Tips and Tricks for Using Zoom

  1. Use the AKO |  LEARN Tool for Creating Zoom Tutorials

It is best to use the AKO | LEARN tool for creating Zoom tutorials for a variety of reasons. One of these is having the Zoom logo automatically being placed next to the link on the Learn page:

 

 

Another reason is that when you use the AKO | LEARN tool many of the default settings are those that you would typically want for a tutorial – which saves time.

  1. Creating Co-Hosts for Zoom Tutorials

When you are creating a Zoom tutorial don’t forget to create some co-hosts for the session just in case you are not able to host the session.

For example, if the course has two (2) lecturers and four (4) tutors, making all six (6) of these people co-hosts would allow any of them to run any of the sessions if the designated person was not able to. When logging into Zoom, make sure you are using the correct account (e.g. work vs. personal) to make sure you have the right access.

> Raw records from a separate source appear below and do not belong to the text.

DFT results

GeSb2Se2Te2, 2D sheet
functional: PBE
remark: doubtful
conduction band minimum below the vacuum level: 4.0 eV

TiBr3, 2D sheet, uniaxially strained by +1.5% along a shortest lattice vector
functional: r2SCAN
conduction band minimum below the vacuum level: 5.1 eV

InS, sheet
functional: SCAN
conduction band minimum below the vacuum level: 4.4 eV

BiSbSTe2, 2D sheet
functional: PBEsol
remark: doubtful
conduction band minimum below the vacuum level: 4.4 eV

WSeTe, sheet
functional: PBE
remark: doubtful
conduction band minimum below the vacuum level: 3.9 eV

InTe, 2D sheet
functional: PBEsol+D3(BJ)
conduction band minimum below the vacuum level: 3.7 eV

ordered InSe0.5S0.5, 2D sheet, under an in-plane biaxial strain of +1.2%
functional: HSE06
remark: doubtful
conduction band minimum below the vacuum level: 4.2 eV

ordered SnS0.5Se0.5, 2D sheet
functional: MS2
conduction band minimum below the vacuum level: 3.3 eV

YCl3, 2D sheet
functional: PBE
conduction band minimum below the vacuum level: 3.3 eV

AsSbSeTe2, sheet, +1.5% biaxial strain in its plane
functional: PBE
conduction band minimum below the vacuum level: 4.5 eV

BiSb3Se4Te2, 2D sheet, under an in-plane biaxial strain of -1.6%
functional: HSE06@PBE
conduction band minimum below the vacuum level: 4.4 eV

TlGaTe2, 2D sheet
functional: r2SCAN
remark: doubtful
conduction band minimum below the vacuum level: 3.9 eV

Al6TeSe3S2, 2D sheet, in the Ga6TeSe3S2 lattice
functional: r2SCAN
remark: doubtful
conduction band minimum below the vacuum level: 3.8 eV

SnPtSe4, 2D sheet, +2.4% in-plane uniaxial strain perpendicular to the shortest lattice vector
functional: LDA
conduction band minimum below the vacuum level: 4.8 eV

Sb2Se3, 2D sheet, in the Sb2S3 lattice
functional: HSE03
conduction band minimum below the vacuum level: 4.0 eV

Bi2Se2Te, sheet, +0.75% biaxial strain in its plane
functional: HSE06@PBE
conduction band minimum below the vacuum level: 4.8 eV

BiSb3S3Te3, 2D sheet, under an in-plane biaxial strain of +1.5%
functional: PBE
remark: doubtful
conduction band minimum below the vacuum level: 4.4 eV

InGaSeTe, 2D sheet, under an in-plane biaxial strain of -1.2%
functional: SCAN
remark: doubtful
conduction band minimum below the vacuum level: 4.2 eV

AgP2BiS6, 2D sheet
functional: HSE06+D3(BJ)
remark: doubtful
conduction band minimum below the vacuum level: 4.0 eV

Sb2SeTe2, sheet
functional: HSE06@PBE
remark: doubtful
conduction band minimum below the vacuum level: 3.8 eV

ZrS2, 2D sheet, under an in-plane biaxial strain of +0.75%
functional: LDA
conduction band minimum below the vacuum level: 5.5 eV

PbO, 2D sheet
functional: LDA
conduction band minimum below the vacuum level: 2.4 eV

ordered GeS0.5Se0.5, 2D sheet, under an in-plane biaxial strain of +2.4%
functional: HSE06@PBE
conduction band minimum below the vacuum level: 3.3 eV

SiGeS2Se2, 2D sheet
functional: PBE
conduction band minimum below the vacuum level: 5.8 eV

  1. Adding a mobile feed to your labs/demonstrations

Are you facilitating a hands-on demonstration and struggling to engage remote learners? Adding a mobile video feed alongside your laptop webcam feed can boost the interaction and engagement for learners that aren’t there to see it in person. Check out the eLearning Help for Staff section here:

https://learn.canterbury.ac.nz/mod/book/view.php?id=2023847&chapterid=15827

  1. Using a Kahoot! Quiz to See Where Students Are

If you have students joining a Zoom session, consider using a Kahoot! Quiz (or similar) at the start of the session that includes a question that asks the students what their location is.

For example, if you are doing a live streamed lecture with some of the students attending in person, include a question in a quiz at the start of the lecture that is like this:

Where are you?

  1. In the lecture in front of you
  2. Somewhere else at UC
  3. Somewhere else in Christchurch
  4. Somewhere else in New Zealand
  5. Country A
  6. Country B
  7. Somewhere else on planet earth
  8. On another planet

The responses will give you a sense of where people are, and for students that are not present in person it is acknowledging their presence

  1. Show and Tell Sessions in Zoom Tutorials

An issue experienced by many people is students not turning on their cameras in Zoom based tutorials. On technique that can work is having a “show and tell” time at the start of the session where students are asked to do or show something on camera.

This doesn’t need to be content related, with some examples including “wear a (silly) hat” and “show me your pet”.